A rare large inscribed archaic bronze ritual wine vessel and cover, Hu, Early Western Zhou dynasty
Lot 201. A rare large inscribed archaic bronze ritual wine vessel and cover, Hu, Early Western Zhou dynasty. Overall height 35.5 cm, 14 in. Lot sold: £176,400 (Estimate: £100,000 - £200,000). © 2022 Sotheby's.
cast to the interiors of the cover and vessel with a six-character inscription reading Qi Zuo Fu Yi Zun Yi (Qi made this precious vessel for Father Yi); together with Yu Xingwu, Shuangjianyi guqiwu tulu [Catalogue of ancient objects from the Shuangjianyi], vols 1-2, Beijing, 1940.

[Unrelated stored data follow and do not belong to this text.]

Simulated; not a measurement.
{"formula": "NH4Zr2(PO4)3", "space_group": "R3c", "property": "electric field gradients and quadrupole couplings", "method": {"name": "r²SCAN", "program": "dft", "known_error": "In our tests on 74 crystals, 83 quadrupole couplings of various elements lay typically 10% from the measured ones, and within 25% four times in five, though small ones can be far off."}, "notes": ["The gradients are for atoms at rest. Vzz is the tensor's principal value of largest size. A coupling is the size of eQVzz/h, for the isotope's tabulated quadrupole moment Q (Stone, IAEA, INDC(NDS)-0833, 2021). A site's number counts its element's sites in the structure's order.", "Our tests had no ²H, and no ¹⁴N in a molecule. Where water or a CH₃, NH₃ or NH₄ group turns, a measured coupling is an average, and can be far smaller.", "The remaining notes are on the crystal's structure and ground state.", "The gap in r²SCAN is typically 20 to 30% too narrow, by our tests."], "values": {"sites": {"N": {"Vzz_1e21_V_per_m2": -0.63, "asymmetry": 0.0, "Vzz_axis": "along c (towards a neighbouring H)", "isotope": "14N", "quadrupole_coupling_size_MHz": 0.311, "highest_NQR_line_MHz": 0.234}, "H1": {"Vzz_1e21_V_per_m2": 3.29, "asymmetry": 0.0, "isotope": "2H", "quadrupole_coupling_size_MHz": 0.227, "highest_NQR_line_MHz": 0.17}, "H2": {"Vzz_1e21_V_per_m2": 3.2, "asymmetry": 0.02, "isotope": "2H", "quadrupole_coupling_size_MHz": 0.221, "highest_NQR_line_MHz": 0.167}, "Zr1": {"Vzz_1e21_V_per_m2": -2.9, "asymmetry": 0.0, "isotope": "91Zr", "quadrupole_coupling_size_MHz": 12.4, "highest_NQR_line_MHz": 3.71}, "Zr2": {"Vzz_1e21_V_per_m2": -2.08, "asymmetry": 0.0, "isotope": "91Zr", "quadrupole_coupling_size_MHz": 8.87, "highest_NQR_line_MHz": 2.66}, "P": {"Vzz_1e21_V_per_m2": -0.59, "asymmetry": 0.43}, "O1": {"Vzz_1e21_V_per_m2": 9.24, "asymmetry": 0.07, "isotope": "17O", "quadrupole_coupling_size_MHz": 5.72, "highest_NQR_line_MHz": 1.71}, "O2": {"Vzz_1e21_V_per_m2": 9.03, "asymmetry": 0.06, "isotope": "17O", "quadrupole_coupling_size_MHz": 5.59, "highest_NQR_line_MHz": 1.68}, "O3": {"Vzz_1e21_V_per_m2": 9.29, "asymmetry": 0.08, "isotope": "17O", "quadrupole_coupling_size_MHz": 5.75, "highest_NQR_line_MHz": 1.72}, "O4": {"Vzz_1e21_V_per_m2": 9.07, "asymmetry": 0.1, "isotope": "17O", "quadrupole_coupling_size_MHz": 5.62, "highest_NQR_line_MHz": 1.68}}}, "structure": {"cell": {"a": 8.699, "c": 24.549}, "sites": [["N", "6a", 0, 0, 0.001], ["H", "6a", 0, 0, 0.0425], ["H", "18b", 0.0662, 0.1266, 0.4862], ["Zr", "6a", 0, 0, 0.1561], ["Zr", "6a", 0, 0, 0.3536], ["P", "18b", 0.0026, 0.2863, 0.2542], ["O", "18b", 0.026, 0.2029, 0.9047], ["O", "18b", 0.057, 0.2147, 0.2055], ["O", "18b", 0.16, 0.4664, 0.2705], ["O", "18b", 0.1723, 0.4523, 0.9702]], "relaxed_in": "r²SCAN", "starting_structure": "a calculated one from the Materials Project"}, "ground_state": {"method": "r²SCAN", "program": "dft", "energy_above_hull_meV_per_atom": 0, "magnetic_order": "none"}, "notes_on_the_results": {"notes": ["By Löwdin's projections, N's p orbital along the axis of Vzz holds 1.41 electrons, and the two across it 1.40 each on average. These counts move charge from anions to cations, so they compare only between sites with like neighbours, and to about 0.03 electron. In our tests an imbalance of under 0.2 electron followed the gradient poorly."]}, "run_times": {"this_property": ["r²SCAN single point with electric field gradients (44 atoms, 108 k-points): 34 s on 16 vCPUs (Intel Xeon).", "r²SCAN single point (44 atoms, 108 k-points): 43 s on 16 vCPUs (Intel Xeon).", "Together these used 21 vCPU-minutes."]}}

-3.2, -0.5, 1.4], "RPBE": [1.13, 1.62, -4.2, -1.3, 0.7], "bonds_at_the_saddle": "C–C 2.12 Å", "log10_prefactor": 12.9}]}, "the_precursor_alone": {"about": "One dose and purge of the precursor on the clean face at 400 °C, in rev-vdW-DF2's simulation.", "gases_given_off_less_taken_up_per_nm2": {"H2(g)": 7.6, "Ni(CH2CHCH2)2(g)": -1.6, "C2H2(g)": 0.61, "CH3CHCH2(g)": 0.017}, "left_on_each_nm2": {"C2*": 4.3}, "one_of_its_routes": "3/2 NiAl(s) + Ni(CH2CHCH2)2(g) → 1/2 Ni5Al3(s) + 3 C2H2(g) + 2 H2(g)", "steps": [{"step": "Ni(CH2CHCH2)2(g) → Ni(CH2CHCH2)2*", "values": "as above"}, {"step": "Ni(CH2CHCH2)2* → Ni(CH2CHCH2)* + CH2CHCH2*", "values": "as above"}, {"step": "Ni(CH2CHCH2)* → Ni(CH2CHCH)* + H*", "values": "as above"}, {"step": "Ni(CH2CHCH)* → Ni* + CH2CHCH*", "values": "as above"}, {"step": "CH2CHCH2* → CH2CHCH* + H*", "values": "as above"}, {"step": "CH2CHCH* → CHCHCH* + H*", "times": "2", "values": "as above"}, {"step": "CHCHCH* → C2H2* + CH*", "times": "2", "values": "as above"}, {"step": "2 CH* → C2H2*", "values": "as above"}, {"step": "C2H2* → C2H2(g)", "times": "3", "values": "as above"}, {"step": "2 H* → H2*", "times": "2", "values": "as above"}, {"step": "H2* → H2(g)", "times": "2", "values": "as above"}, {"step": "Ni* → Ni(s)", "values": "as above"}, {"step": "5/2 NiAl(s) → 1/2 Ni5Al3(s) + Al*", "times": "3/5", "reaction_energy_eV": {"rev-vdW-DF2": 1.19, "r²SCAN+rVV10": 1.42, "optB88-vdW": 1.12, "RPBE": 1.33}}, {"step": "2/3 Ni(s) + Al* → 1/3 Ni2Al3(s)", "times": "3/2", "reaction_energy_eV": {"rev-vdW-DF2": -1.22, "r²SCAN+rVV10": -1.33, "optB88-vdW": -1.2, "RPBE": -1.33}}, {"step": "5/9 Ni2Al3(s) → 2/9 Ni5Al3(s) + Al*", "times": "9/10", "reaction_energy_eV": {"rev-vdW-DF2": 0.91, "r²SCAN+rVV10": 1.05, "optB88-vdW": 0.9, "RPBE": 1.02}}]}, "by_thermodynamics": {"about": "Each reactant's most favourable overall reaction by itself or with the film, whatever its rate, among the calculated solids and this network's gases, by rev-vdW-DF2's free energy at 300 °C.", "Ni(CH2CHCH2)2": {"reaction": "3/2 NiAl(s) + Ni(CH2CHCH2)2(g) → 1/2 Ni5Al3(s) + 7/2 C(s) + 5/2 CH4(g)", "electronic energy, and free energy at 200, 300 and 400 °C with each gas at 1 bar, in eV": {"rev-vdW-DF2": [-4.17, -4.91, -5.05, -5.19], "r²SCAN+rVV10": [-4.21, -4.95, -5.09, -5.23], "optB88-vdW": [-4.21, -4.95, -5.1, -5.23], "RPBE": [-3.55, -4.29, -4.43, -4.57]}, "agreement": "The functionals agree on the sign at 300 °C, where they differ by up to 0.67 eV, or 14% of its mean size."}, "Al(C2H5)3": {"reaction": "2 NiAl(s) + Al(C2H5)3(g) → Ni2Al3(s) + 9/4 C(s) + 15/4 CH4(g)", "electronic energy, and free energy at 200, 300 and 400 °C with each gas at 1 bar, in eV": {"rev-vdW-DF2": [-2.68, -4.12, -4.39, -4.65], "r²SCAN+rVV10": [-2.75, -4.18, -4.45, -4.71], "optB88-vdW": [-2.64, -4.08, -4.34, -4.6], "RPBE": [-2.52, -3.95, -4.22, -4.48]}, "agreement": "The functionals agree on the sign at 300 °C, where they differ by up to 0.23 eV, or 5% of its mean size."}}, "decomposition_in_the_gas": {"method": "Single points in Gaussian bases in our DFT code, on PBE0-D3(BJ) structures, for the single steps that a search with the learned potential OrbMol-v2 found likeliest. Saddles have transition-state theory's rates, and bonds that break without one a ceiling, from rejoining at every collision. The rates are for 10 Pa of 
[-7.078, 10.03, 13.115], [-4.841, 4.446, 9.967], [-2.963, 8.201, 9.967], [-7.188, 10.078, 9.967], [-11.412, 11.956, 9.967], [-0.617, 2.569, 9.967], [-5.31, 13.833, 9.967], [-9.534, 15.711, 9.967], [1.261, 6.324, 9.967], [-12.29, 14.641, 9.972], [-14.168, 10.886, 9.972], [0.382, 9.009, 9.972], [-3.842, 10.886, 9.972], [-8.066, 12.764, 9.972], [-1.495, 5.254, 9.972], [-5.719, 7.131, 9.972], [-9.944, 9.009, 9.972], [-3.951, 10.935, 7.055], [-5.829, 7.18, 7.055], [-10.053, 9.057, 7.055], [-14.277, 10.935, 7.055], [0.273, 9.057, 7.055], [-8.175, 12.812, 7.055], [-12.4, 14.69, 7.055], [-1.604, 5.302, 7.055], [-0.136, 2.355, 7.0], [1.741, 6.11, 7.0], [-2.483, 7.988, 7.0], [-6.707, 9.865, 7.0], [-10.932, 11.742, 7.0], [-4.36, 4.233, 7.0], [-4.83, 13.62, 7.0], [-9.054, 15.497, 7.0]]}, "structure_after_dft": {"cell_A": [[3.755, 7.51, 0.0], [-15.019, 11.265, 0.0], [0.0, 0.0, 32.227]], "symbols": ["Sn", "Sn", "O", "O", "Sn", "Sn", "O", "O", "Sn", "Sn", "O", "O", "Sn", "Sn", "O", "O", "Sn", "Sn", "O", "O", "Sn", "Sn", "O", "O", "Sn", "Sn", "O", "O", "Sn", "Sn", "O", "O", "Sn", "Sn", "O", "O", "Sn", "Sn", "O", "O", "Sn", "Sn", "O", "O", "Sb", "Sb", "Sb", "Sb", "Sb", "Sb", "Sb", "Sb", "Sb", "Sb", "Sb", "Sb", "Sb", "Sb", "Sb", "Sb", "Sb", "Sb", "Sb", "Sb", "Sb", "Sb", "Sb", "Sb", "Sb", "Sb", "Sb", "Sb", "Sb", "Sb", "Sb", "Sb", "Sb", "Sb", "Sb", "Sb", "Sb", "Sb", "Sb", "Sb", "Sb", "Sb", "Sb", "Sb", "Sb", "Sb", "Sb", "Sb", "Sb", "Sb", "Sb", "Sb", "Sb", "Sb", "Sb", "Sb", "Sb", "Sb", "Sb", "Sb", "Sb", "Sb", "Sb", "Sb", "Sb", "Sb", "Sb", "Sb", "Sb", "Sb", "Sb", "Sb", "Sb", "Sb", "Sb", "Sb", "Sb", "Sb", "Sb", "Sb"], "positions_A": [[-16.144, 23.829, 25.16], [-14.331, 25.789, 22.841], [-16.188, 25.764, 24.077], [-14.272, 23.89, 23.982], [-16.199, 27.694, 25.162], [-14.274, 29.498, 22.771], [-16.199, 29.544, 23.92], [-14.325, 27.683, 24.026], [-12.38, 20.076, 25.141], [-10.551, 22.022, 22.835], [-12.372, 21.999, 24.071], [-10.502, 20.087, 23.943], [-12.411, 23.929, 25.166], [-10.555, 25.79, 22.776], [-12.442, 25.821, 23.957], [-10.574, 23.948, 23.961], [-12.394, 27.662, 25.142], [-10.465, 29.513, 22.794], [-12.356, 29.482, 23.918], [-10.485, 27.62, 23.982], [-8.624, 16.33, 25.15], [-6.746, 18.272, 22.851], [-8.607, 18.215, 24.03], [-6.721, 16.34, 23.976], [-8.671, 20.135, 25.178], [-6.829, 22.018, 22.799], [-8.718, 22.047, 24.03], [-6.81, 20.181, 24.019], [-8.677, 23.929, 25.146], [-6.714, 25.718, 22.805], [-8.631, 25.741, 23.878], [-6.774, 23.871, 24.021], [-4.89, 12.6, 25.143], [-2.994, 14.467, 22.841], [-4.849, 14.455, 23.979], [-2.983, 12.559, 23.982], [-4.88, 16.352, 25.163], [-3.067, 18.297, 22.816], [-4.908, 18.295, 24.071], [-3.042, 16.394, 23.937], [-4.904, 20.201, 25.166], [-2.998, 22.005, 22.769], [-4.902, 22.024, 23.889], [-3.032, 20.168, 23.996], [0.126, -0.1, 19.274], [2.017, 3.654, 19.299], [-2.212, 5.525, 19.33], [-6.429, 7.41, 19.264], [-10.669, 9.273, 19.312], [-0.351, 9.272, 19.355], [-4.569, 11.163,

Property from a distinguished European Private Collection.
Note: Finely cast with a well-proportioned pear-shaped body and narrow horizontal decorative bands depicting taotie with bulging eyes, this well-published bronze vessel is an outstanding example of the early Western Zhou period. Wine vessels such as the present emerged as one of the major ceremonial receptacles at ancestral rituals in the late Shang dynasty and remained prominent until the mid-Western Zhou dynasty.
Fig. 1 Yu Xingwu, Shuangjianyi guqiwu tuli [Catalogue of ancient objects from the Shuangjianyi], vol.1, Beijing, 1940, pl. 19.
Compare a similar bronze wine vessel and cover, with a three character inscription reading Chai Fu Yi, excavated in 1962 from Feng Jiabo, Yi Cheng county, preserved in the Shanxi Provincial museum, Taiyuan, illustrated in Shanxi Wenwu Guancang zhenpin/Selected Cultural Relics From Local Museums in Shanxi, Taiyuan, 1996, pl. 52; and another flanked by a pair of prominent rhinoceros heads and cast to the interior of the vessel with a fourty-two character inscription, discovered in Anyang, Henan province and now preserved in the Palace Museum, Beijing, illustrated in Gugong Qingtongqi/Bronzes in the Palace Museum, Beijing, 1999, pl. 65.